Shirley Jackson (1916-1965)

Author Shirley Jackson was best known for her stories of suspense and horror. Among her most famous works are The Haunting of Hill House, We Have Always Lived in the Castle, and the short story “The Lottery.” Jackson’s writing often focuses on themes of social isolation and fear of societal judgment. In 2007, the first Shirley Jackson Awards were held to recognize literary achievements in suspense, horror, and dark fantasy. The Haunting of Hill House, published in 1959, has been adapted for the screen twice, in 1963 and 1999, and was made into a popular Netflix series in 2018. Among several other adaptations for theatre, radio, film, and television, a fictionalized version of Jackson’s own life served as the inspiration for the 2020 film Shirley, based on a 2014 novel of the same name. Jackson’s father, Leslie, was born in England and came to the United States with his mother and sisters in July 1904 on the Oceanic.

Elsa Lanchester (1902-1986)

This Academy Award-nominated actress is perhaps best known for her portrayal of the Bride of Frankenstein in the 1935 movie. Born in England in 1902, Elsa Lanchester got her start acting on stage and made her film debut in 1925. In Bride of Frankenstein, Lanchester played both the titular bride and Frankenstein author Mary Wollstonecraft Shelley. While listed in the credits as playing Shelley, the “monster’s mate” is only credited as being played by “?.” This is a nod to how actor Boris Karloff was credited in the original 1931 film. In September 1931, Lanchester and her husband, fellow actor Charles Laughton, arrived in New York on the Olympic to costar in the play Payment Deferred on Broadway. Lanchester would travel back and forth between England and America several times before applying for US citizenship in 1942.

Milicent Patrick (1915-1998)

The multi-talented Milicent Patrick was a special effects artist, animator, and actress who created one of the most iconic movie monsters of all time. Born Mildred Elizabeth Fulvia di Rossi, she lived in El Paso, Texas, before moving to California as a child. After studying illustration and drawing at school, Patrick began her career in the ink and paint department at Walt Disney Productions. By the mid-1950s, she had joined the makeup department at Universal Studios. There, Patrick designed the look of creatures for several horror films, including It Came From Outer Space (1953) and The Mole People (1956). She crafted her most famous creation in 1953 when she designed the Gill-man, more famously known as the title character from Creature from the Black Lagoon. In July 1920, Patrick arrived in New York on the Santa Luisa with her parents and siblings after an extended stay in South America.

Winona Ryder (b. 1971)

A household name since her teens, Winona Ryder was introduced to a new generation of viewers with her work as Joyce Byers on the sci-fi horror hit Stranger Things. Throughout her career, Ryder has performed in several horror movies and Halloween classics, including Beetlejuice (1988), Edward Scissorhands (1990), Bram Stoker’s Dracula (1992), and Alien Resurrection (1997). Born Winona Laura Horowitz, Ryder grew up traveling to Brooklyn to spend Passover with her paternal grandparents, Solomon “Sol” and Ethel Horowitz. In July 1906, Sol arrived in New York from Minsk, Russia (modern-day Belarus) on the Kroonland with his mother, sister, and brother. The family was traveling under the last name Tomschin, which they changed to Horowitz sometime after they settled in the US.

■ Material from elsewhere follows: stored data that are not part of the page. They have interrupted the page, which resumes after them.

Relaxed surfaces of CaSn2Ir (Cmcm)

Miller indices refer to the conventional cell with roughly a = 4.3 Å, b = 10.8 Å, c = 7.7 Å. A slab's termination, or an adsorbate's site, needn't be the most stable one. Unless it was free, the lattice is the bulk crystal's, which may come from another functional.

A (010) slab (4 Ca, 4 Ir and 8 Sn atoms), relaxed in r2SCAN:
16
Lattice="4.3256 0 0 0 7.5827 0 0 0 24.4039" pbc="T T F"
Ca 0 5.687 7.727
Sn 2.163 0.38 8.329
Sn 2.163 3.411 8.329
Ir 0 1.896 9.127
Ir 2.163 5.687 10.02
Sn 0 4.136 10.64
Sn 0 7.238 10.64
Ca 2.163 1.896 11.455
Ca 2.163 5.687 12.949
Sn 0 0.345 13.764
Sn 0 3.446 13.764
Ir 2.163 1.896 14.384
Ir 0 5.687 15.277
Sn 2.163 4.172 16.075
Sn 2.163 7.203 16.075
Ca 0 1.896 16.677

A (010) slab with C added as an adsorbate (1 C, 8 Ca, 8 Ir and 16 Sn atoms), relaxed in r2SCAN with the first 16 atoms held:
33
Lattice="-8.6513 0 0 -4.3256 -7.5827 0 0 0 24.4039" pbc="T T F"
Ca -8.651 -1.896 6.477
Ca -4.326 -1.896 6.477
Sn -10.814 -7.203 7.079
Sn -6.488 -7.203 7.079
Sn -10.814 -4.172 7.079
Sn -6.488 -4.172 7.079
Ir -8.651 -5.687 7.877
Ir -4.326 -5.687 7.877
Ir -6.488 -1.896 8.77
Ir -2.163 -1.896 8.77
Sn -8.651 -3.446 9.39
Sn -4.326 -3.446 9.39
Sn -8.651 -0.345 9.39
Sn -4.326 -0.345 9.39
Ca -10.814 -5.687 10.205
Ca -6.488 -5.687 10.205
Ca -6.443 -1.865 11.727
Ca -2.208 -1.865 11.727
Sn -4.326 -4.129 12.441
Sn -4.326 -7.196 12.469
Sn -8.651 -4.108 12.477
Sn -8.651 -7.189 12.619
Ir -10.814 -5.667 13.163
Ir -6.488 -5.667 13.163
Ir -8.651 -1.869 14.01
Ir -4.326 -1.956 14.218
Sn -6.561 -3.385 14.803
Sn -2.09 -3.385 14.803
Sn -6.659 -0.207 14.92
Sn -1.992 -0.207 14.92
C -4.326 -0.42 15.267
Ca -4.326 -5.4 15.47
Ca -8.651 -5.611 15.565

A (010) slab with C added as an adsorbate (1 C, 8 Ca, 8 Ir and 16 Sn atoms), relaxed in r2SCAN with the first 16 atoms held:
33
Lattice="-8.6513 0 0 -4.3256 -7.5827 0 0 0 24.4039" pbc="T T F"
Ca -8.651 -1.896 6.477
Ca -4.326 -1.896 6.477
Sn -10.814 -7.203 7.079
Sn -6.488 -7.203 7.079
Sn -10.814 -4.172 7.079
Sn -6.488 -4.172 7.079
Ir -8.651 -5.687 7.877
Ir -4.326 -5.687 7.877
Ir -6.488 -1.896 8.77
Ir -2.163 -1.896 8.77
Sn -8.651 -3.446 9.39
Sn -4.326 -3.446 9.39
Sn -8.651 -0.345 9.39
Sn -4.326 -0.345 9.39
Ca -10.814 -5.687 10.205
Ca -6.488 -5.687 10.205
Ca -6.506 -1.896 11.608
Ca -2.124 -1.896 11.886
Sn -8.726 -7.175 12.435
Sn -4.4 -4.199 12.435
Sn -4.277 -7.214 12.577
Sn -8.602 -4.16 12.577
Ir -6.501 -5.79 13.202
Ir -10.826 -5.585 13.202
Ir -4.542 -1.896 13.886
Ir -8.217 -1.896 14.161
C -1.291 -1.896 14.833
Sn -6.282 -3.586 14.958
Sn -2.772 -3.56 15.025
Sn -6.282 -0.205 14.958
Sn -2.772 -0.231 15.025
Ca -4.522 -6.19 15.577
Ca -8.848 -5.184 15.577

A (010) slab with C added as an adsorbate (1 C, 8 Ca, 8 Ir and 16 Sn atoms), relaxed in r2SCAN with the first 16 atoms held:
33
Lattice="-8.6513 0 0 -4.3256 -7.5827 0 0 0 24.4039" pbc="T T F"
Ca -8.651 -1.896 6.477
Ca -4.326 -1.896 6.477
Sn -10.814 -7.203 7.079
Sn -6.488 -7.203 7.079
Sn -10.814 -4.172 7.079
Sn -6.488 -4.172 7.079
Ir -8.651 -5.687 7.877
Ir -4.326 -5.687 7.877
Ir -6.488 -1.896 8.77
Ir -2.163 -1.896 8.77
Sn -8.651 -3.446 9.39
Sn -4.326 -3.446 9.39
Sn -8.651 -0.345 9.39
Sn -4.326 -0.345 9.39
Ca -10.814 -5.687 10.205
Ca -6.488 -5.687 10.205
Ca -6.488 -1.872 11.725
Ca -2.163 -1.92 11.725
Sn -8.632 -7.24 12.544
Sn -4.345 -7.24 12.544
Sn -8.632 -4.134 12.544
Sn -4.345 -4.134 12.544
Ir -10.814 -5.687 13.104
Ir -6.488 -5.687 13.282
Ir -8.651 -1.896 14.084
Ir -4.326 -1.896 14.084
Sn -2.163 -3.467 14.82
Sn -6.489 -0.325 14.82
Sn -6.489 -3.329 15.014
Sn -2.163 -0.462 15.014
C -6.488 -5.687 15.237
Ca -8.819 -5.687 15.654
Ca -4.158 -5.687 15.654

A (010) slab with CH3 added as an adsorbate (1 C, 8 Ca, 3 H, 8 Ir and 16 Sn atoms), relaxed in r2SCAN with the first 16 atoms held:
36
Lattice="-8.6513 0 0 -4.3256 -7.5827 0 0 0 24.4039" pbc="T T F"
Ca -8.651 -1.896 6.477
Ca -4.326 -1.896 6.477
Sn -10.814 -7.203 7.079
Sn -6.488 -7.203 7.079
Sn -10.814 -4.172 7.079
Sn -6.488 -4.172 7.079
Ir -8.651 -5.687 7.877
Ir -4.326 -5.687 7.877
Ir -6.488 -1.896 8.77
Ir -2.163 -1.896 8.77
Sn -8.651 -3.446 9.39
Sn -4.326 -3.446 9.39
Sn -8.651 -0.345 9.39
Sn -4.326 -0.345 9.39
Ca -10.814 -5.687 10.205
Ca -6.488 -5.687 10.205
Ca -6.489 -1.879 11.687
Ca -2.164 -1.916 11.689
Sn -8.655 -7.226 12.541
Sn -4.324 -7.227 12.542
Sn -8.655 -4.151 12.539
Sn -4.323 -4.151 12.54
Ir -6.489 -5.688 13.143
Ir -10.815 -5.688 13.178
Ir -8.653 -1.899 14.027
Ir -4.326 -1.896 14.027
Sn -6.489 -3.347 14.715
Sn -2.163 -0.444 14.721
Sn -2.166 -3.487 14.831
Sn -6.492 -0.306 14.832
Ca -8.354 -5.685 15.703
Ca -4.648 -5.685 15.715
C -6.591 -5.662 17.506
H -7.156 -6.539 17.865
H -7.132 -4.768 17.859
H -5.701 -5.672 18.155

A (010) slab with CH3 added as an adsorbate (1 C, 8 Ca, 3 H, 8 Ir and 16 Sn atoms), relaxed in r2SCAN with the first 16 atoms held:
36
Lattice="-8.6513 0 0 -4.3256 -7.5827 0 0 0 24.4039" pbc="T T F"
Ca -8.651 -1.896 6.477
Ca -4.326 -1.896 6.477
Sn -10.814 -7.203 7.079
Sn -6.488 -7.203 7.079
Sn -10.814 -4.172 7.079
Sn -6.488 -4.172 7.079
Ir -8.651 -5.687 7.877
Ir -4.326 -5.687 7.877
Ir -6.488 -1.896 8.77
Ir -2.163 -1.896 8.77
Sn -8.651 -3.446 9.39
Sn -4.326 -3.446 9.39
Sn -8.651 -0.345 9.39
Sn -4.326 -0.345 9.39
Ca -10.814 -5.687 10.205
Ca -6.488 -5.687 10.205
Ca -6.494 -1.892 11.703
Ca -2.164 -1.906 11.7
Sn -8.673 -7.235 12.524
Sn -4.311 -7.23 12.521
Sn -8.648 -4.129 12.521
Sn -4.335 -4.137 12.502
Ir -10.817 -5.681 13.185
Ir -6.494 -5.708 13.194
Ir -4.328 -1.895 14.042
Ir -8.664 -1.877 14.066
Sn -6.492 -3.381 14.795
Sn -2.161 -3.407 14.834
Sn -2.182 -0.378 14.757
Sn -6.487 -0.356 14.885
Ca -4.325 -5.663 15.43
Ca -8.622 -5.692 15.462
C -6.733 -7.215 16.951
H -6.391 -6.205 17.224
H -7.769 -7.328 17.3
H -1.831 -0.353 17.532

A (010) slab with CH3 added as an adsorbate (1 C, 8 Ca, 3 H, 8 Ir and 16 Sn atoms), relaxed in r2SCAN with the first 16 atoms held:
36
Lattice="-8.6513 0 0 -4.3256 -7.5827 0 0 0 24.4039" pbc="T T F"
Ca -8.651 -1.896 6.477
Ca -4.326 -1.896 6.477
Sn -10.814 -7.203 7.079
Sn -6.488 -7.203 7.079
Sn -10.814 -4.172 7.079
Sn -6.488 -4.172 7.079
Ir -8.651 -5.687 7.877
Ir -4.326 -5.687 7.877
Ir -6.488 -1.896 8.77
Ir -2.163 -1.896 8.77
Sn -8.651 -3.446 9.39
Sn -4.326 -3.446 9.39
Sn -8.651 -0.345 9.39
Sn -4.326 -0.345 9.39
Ca -10.814 -5.687 10.205
Ca -6.488 -5.687 10.205
Ca -6.488 -1.896 11.704
Ca -2.163 -1.907 11.7
Sn -8.669 -7.236 12.518
Sn -4.308 -7.236 12.518
Sn -8.645 -4.135 12.513
Sn -4.332 -4.135 12.513
Ir -10.814 -5.687 13.188
Ir -6.488 -5.712 13.196
Ir -8.655 -1.888 14.055
Ir -4.321 -1.888 14.055
Sn -6.488 -3.393 14.807
Sn -2.163 -3.412 14.831
Sn -2.163 -0.384 14.759
Sn -6.488 -0.366 14.879
Ca -8.64 -5.682 15.434
Ca -4.337 -5.682 15.434
C -6.488 -7.319 16.983
H -7.365 -6.787 17.377
H -5.612 -6.787 17.377
H -2.163 -0.714 17.465

A (010) slab (8 Ca, 8 Ir and 16 Sn atoms), relaxed in r2SCAN with the first 16 atoms held:
32
Lattice="-8.6513 0 0 -4.3256 -7.5827 0 0 0 24.4039" pbc="T T F"
Ca -8.651 -1.896 6.477
Ca -4.326 -1.896 6.477
Sn -10.814 -7.203 7.079
Sn -6.488 -7.203 7.079
Sn -10.814 -4.172 7.079
Sn -6.488 -4.172 7.079
Ir -8.651 -5.687 7.877
Ir -4.326 -5.687 7.877
Ir -6.488 -1.896 8.77
Ir -2.163 -1.896 8.77
Sn -8.651 -3.446 9.39
Sn -4.326 -3.446 9.39
Sn -8.651 -0.345 9.39
Sn -4.326 -0.345 9.39
Ca -10.814 -5.687 10.205
Ca -6.488 -5.687 10.205
Ca -6.488 -1.896 11.704
Ca -2.163 -1.895 11.704
Sn -8.651 -7.238 12.512
Sn -4.325 -7.238 12.512
Sn -8.651 -4.136 12.512
Sn -4.325 -4.136 12.512
Ir -10.814 -5.687 13.149
Ir -6.488 -5.687 13.144
Ir -8.651 -1.896 14.033
Ir -4.326 -1.896 14.033
Sn -6.488 -3.412 14.82
Sn -2.163 -3.411 14.819
Sn -6.488 -0.38 14.82
Sn -2.163 -0.379 14.82
Ca -8.649 -5.687 15.414
Ca -4.328 -5.687 15.414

Sigourney Weaver (b. 1949)

This award-winning actress rose to fame in the sci-fi horror classic Alien (1979). Born Susan Alexandra Weaver to a family of entertainers, she developed an interest in acting at an early age and went on to study acting at the Yale School of Drama. In addition to the Alien franchise, Weaver has acted in many horror and Halloween favorites, including the original Ghostbusters films (1984, 1989), The Village (2004), and The Cabin in the Woods (2012). Weaver’s mother was English actress Elizabeth Inglis who performed in several films in England and the United States in the 1930s and ’40s. In September 1938, Inglis arrived in New York on the Normandie, traveling under her birth name, Desiree Mary Lucy Hawkins.